A few decades ago, backgammon was immensely popular and was played for large sums of money, like poker, until the game was essentially "solved" — decision-making strategy advanced to a point of perfection and only the randomness of the dice determined the winner.
But AI has only just begun when perfect-information games are solved. The real world is not like those games. The real world that our human intelligence negotiates every day is full of imperfect information.

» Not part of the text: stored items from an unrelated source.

Surrogate-model predictions (not calculations):

amorphous cobalt-yttrium-iron-phosphorus alloy (38 at.% Co, 24 at.% Y, 20 at.% Fe and 18 at.% P) | ML-r2SCAN meta-GGA (remark: a learned potential made the glass) | mass density ρ_m 6.3 g cm⁻³
diamond (100)/ScAg₄ interface | ML-r²SCAN with HSE06 band edges (remark: this method failed a lab check) | n-type Schottky barrier 4.2 eV
AgSc2O2(PO4) in Pna21 | ML-HSE06 hybrid DFT | predicted VBM–CBM gap 4.5 eV
cubic Mg₃₁ZnO₃₂ in No. 221 | ML-r²SCAN+U and HSE06 | static ε_r 10
SiO₂/HfO₂ (amorphous, dipole layer: Ga oxide) | ML-r2SCAN meta-GGA (remark: a learned potential made the glass; this method failed a lab check; the HfO2 is largely crystalline) | shift in threshold voltage 0.13 V
amorphous Hf79B8Al7Zr6 oxide | ML-r²SCAN+rVV10 (remark: a learned potential made the glass) | mass density ρ_m 8.5 g cm⁻³
Fm-3m DyH2(110) on P-4m2 Sn3Ga(110) [diamond structure (100)] | ML-r²SCAN+rVV10 (remark: this method failed a lab check) | ideal work of separation (W_sep) 1.7 J/m2
amorphous As33Se45Ta15S7 | ML-r²SCAN+rVV10 (remark: a learned potential made the glass) | Young's modulus (Y) 24 GPa
trigonal Mg₂N₂S in No. 164, (101̄0) surface, from the bulk band edges | ML-HSE06 hybrid DFT | ionisation energy 5.6 eV
Hf9Sc2InHg6C7 in P63/mmc | ML-DFT (PBEsol) | bulk modulus B 135 GPa
AlSb (001)/TaNi₂ interface | ML-r2SCAN meta-GGA | interfacial energy γ 0.8 J/m2
amorphous SiO2/HfO2 with an oxide layer of 50% Ga and 50% Ca | ML-r2SCAN meta-GGA (remark: a learned potential made the glass; this method failed a lab check; the HfO2 is largely crystalline) | shift in threshold voltage -0.45 V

Estimates, from a fitted model

Table. ML-estimated second-order elastic constant C44 [GPa].
calcium hexafluorophosphate: 9.7
Zn₀.₇Ca₀.₃Ag [Pm-3m]: 32.4
Nb₀.₈₆Mo₀.₁₄: 25.2
Gd6Cr23: 45.7
BaNbTi: 6.5
La₂₁Pt₄₀: 67
Sr₁.₆₅₅Sc₀.₀₆₉H₂.₄₄₇Cl: 24.0
BaMg₂Sn₂: 29.0
IrRuO4: 110
Ru₄Ge₅: 99
AgSb: 10.6
Mo0.62Re0.38: 109
GdPd₅: 54
Ba₃Sr₄Si₃Nb₂O₁₈: 48.5
AlAu: 57
Sr3As2O8: 39.5
Nd12Dy4Mg2Si13: 47.1
Cu0.972Mn0.028: 77
Fe1.83Ti1.17O4 [Fd-3m]: 52
CaTm2O4 [Fd-3m]: 74
Pt₅Ge₁.₂₄Sn₁.₇₆: 46.6
Gd₂Mn₂O₇: 105
Y₃PSe₃: 31.9
selenium hexafluoride: 2.46
Cd0.75Zn0.25O: 47.5
Ca2Nb6SiCo3O22: 58
ZnTi: 92
Ce₀.₈₉Eu₀.₁₁O₁.₉₂₅: 60
CsK6ZnAg3I12: 4.44
Cr0.88Fe0.12: 105
YGa₁.₀₅Al₀.₉₅: 60
Na₈PbO₆: 35.4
indium gallium nitride InGa3N4 [Cm], Mg_Ga center / ML-HSE06 (remark: further charges may be stable) / E(0/-) - E_VBM 0.1 eV
CdS [Fm-3m], Ge on Cd's site / ML-HSE06 (remark: further charges may be stable) / E(0/-) - E_VBM 1.5 eV
titanium iridium bismuth arsenide Ti2Ir2BiAs [Pm], C_As center / ML-HSE06 (remark: further charges may be stable) / E(0/-) - E_VBM 0.2 eV
ZnBeGe2N4 [I-4], C_N center / ML-DD-RSH-CAM (remark: further charges may be stable) / E(0/-) - E_VBM 1.9 eV
CuInGeSe4 [I-4], Al on Ge's site / ML-r²SCAN+rVV10 with HSE06 band edges (remark: further charges may be stable) / E(0/-) - E_VBM 0.1 eV
wurtz-stannite Cu2ZnSiS4, Al_Si center / ML-HSE06 (remark: further charges may be stable) / E(0/-) - E_VBM 0.1 eV
titanium chromium oxide Ti2Cr3O13 [P-3], As_Cr center / ML-DD-RSH-CAM (remark: further charges may be stable) / E(0/-) - E_VBM 2.2 eV
mercury cadmium telluride HgCd2Te3 [Cmc2_1], Li_Hg center / ML-HSE06 (remark: further charges may be stable) / E(0/-) - E_VBM 0.0 eV
AlBO3 [R-3c], Cr_Al center / ML-r²SCAN with HSE06 band edges (remark: further charges may be stable) / E(0/-) - E_VBM 6.2 eV
calcium strontium fluoride CaSr3F8 [Pm-3m], S_F center / ML-HSE06 (remark: further charges may be stable) / E(0/-) - E_VBM 4.9 eV
copper titanium oxide Cu6TiO8 [I422], Ni_Cu center / ML-r²SCAN with HSE06 band edges (remark: further charges may be stable) / E(0/-) - E_VBM 2.1 eV
calcium bismuth phosphide Ca3BiP [R-3c], Te_Bi center / ML-HSE06 (remark: further charges may be stable) / E(0/-) - E_VBM 1.5 eV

"Imperfect-information" games like poker — where some of the information (like your opponent's hole cards) is not known when making decisions — are a much tougher nut to crack. Programmers around the world compete at international events like the annual Association for the Advancement of Artificial Intelligence (AAAI) Computer Poker Competition and the Man-Machine Poker Competition to test the capabilities of their latest AI.
The University of Alberta Computer Poker Research Group, headed by Dr. Michael Bowling, have been competing in these events since their inception, and has a nearly two-decade-long history of developing poker-playing AI.
Heads-up fixed-limit Texas hold'em is the poker variant with the least variables. With only a single opponent, two unknown cards in play, and a rigid bet size and number of bets permitted, it is the poker game targeted by AI researchers. It is this game that the Albertan researchers have declared solved by their AI; they are able to compute Nash equilibrium strategy to the point where any player's advantage is "statistically indistinguishable from zero in a human lifetime of played games."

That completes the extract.